I need to take a string of html text like:
<p>This is a line with no spans<br>
This is a line <span class="second">This is secondary</span><br>
This is another line <span class="third">And this is third</span> <span class="four">this is four</span></p>
And have it end up as an array in PHP like:
array(
"This is a line with no spans",
array(
"This is a line",
second => "This is secondary",
),
array(
"This is another line",
third => "And this is third",
four => "this is four"
)
);
Getting each line into it's own value was easy, I just split the text on <br> and that works fine, but getting lines to be split with the class name I can't quite get. I feel like php's preg_split may hold the key, but I kind of suck with regular expressions and I can't get it figured out.
Any ideas?
It's not a good idea to use regular expressions to parse HTML (cite). It's just not a suitable tool; see @JAAulde's answer.
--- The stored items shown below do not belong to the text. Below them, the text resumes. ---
r2SCAN+D3(BJ) run on AgHS in Aem2, -0.75% biaxial strain in the (100) plane (remark: doubtful: it relaxed to a cell whose proportions differ from the given one's by over 8%) finished: mean atomic volume = 18.1 A^3/atom
GGA-PBEsol run on Ba2SiF8 in C2/m finished: mean atomic volume = 16.3 A^3/atom
LDA run on ordered In0.5Ga0.25Al0.25As in P-4m2 finished: mean atomic volume = 24.6 A^3/atom
MACE-MPA-0 (machine-learned potential) run on ScAl2N3 in P-6m2, -0.75% uniaxial strain along [1-100] finished: mean atomic volume = 11.1 A^3/atom
PET-OMat-S (machine-learned potential) run on Al2Ga2N3P in P3m1 finished: mean atomic volume = 13.1 A^3/atom
r²SCAN run on MgZrZn2 in P4/mmm finished: mean atomic volume = 17.7 A^3/atom
PET-OMat-S (machine-learned potential) run on Pd2CuAl3 intermetallic in P4/mmm finished: mean atomic volume = 14.2 A^3/atom
r2SCAN+SOC run on Hf3TaAl2C2 in P3m1 finished: mean atomic volume = 15.8 A^3/atom
GGA-PBEsol run on barium aluminum copper arsenide BaAlCuAs2 in I-4m2 finished: mean atomic volume = 21.3 A^3/atom
HSE run on ordered Cd0.4Mg0.6S0.6Se0.4 in Imm2 finished: mean atomic volume = 25.1 A^3/atom
MS-PBEl run on rubidium chromium sulfide RbCrS2 in R3m, -2% biaxial strain in the (10-10) plane finished: mean atomic volume = 21.6 A^3/atom
rMS-RPBEl run on LaAg2Al3 intermetallic in P6/mmm finished: mean atomic volume = 19.9 A^3/atom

The best way is to do it purely with the DOM. Loop through all child nodes (including text nodes) to format the array the way you want. Like this:
$p = // get paragraph tag...
$lines = array();
$pChildren = $p->childNodes;
for ($i = 0; $i < $pChildren->length; $i++) {
$line = array();
$child = $pChildren->item($i);
if ($child instanceof DOMText) {
$line[] = $child->wholeText;
} elseif ($child instanceof DOMElement) {
if (strtolower($child->tagName) == 'br') {
$lines[] = $line;
$line = array();
} elseif (strtolower($child->tagName) == 'span' && $child->hasAttribute('class')) {
$line[$child->getAttribute('class')] = $child->nodeValue;
}
}
}
Warning: treat the above as pseudo-code, it has not been tested at all, just going from experience and the manual.
Maybe you can use an XML parser ? Here's the doc.
You should not attempt to parse HTML with regex or other means. It is very complicated and will end up with terrible maintenance problems.
I highly recommend you look into how to read a chunk of markup into a DOM document [docs] and then use DOM methods to work with it just like you would browser side.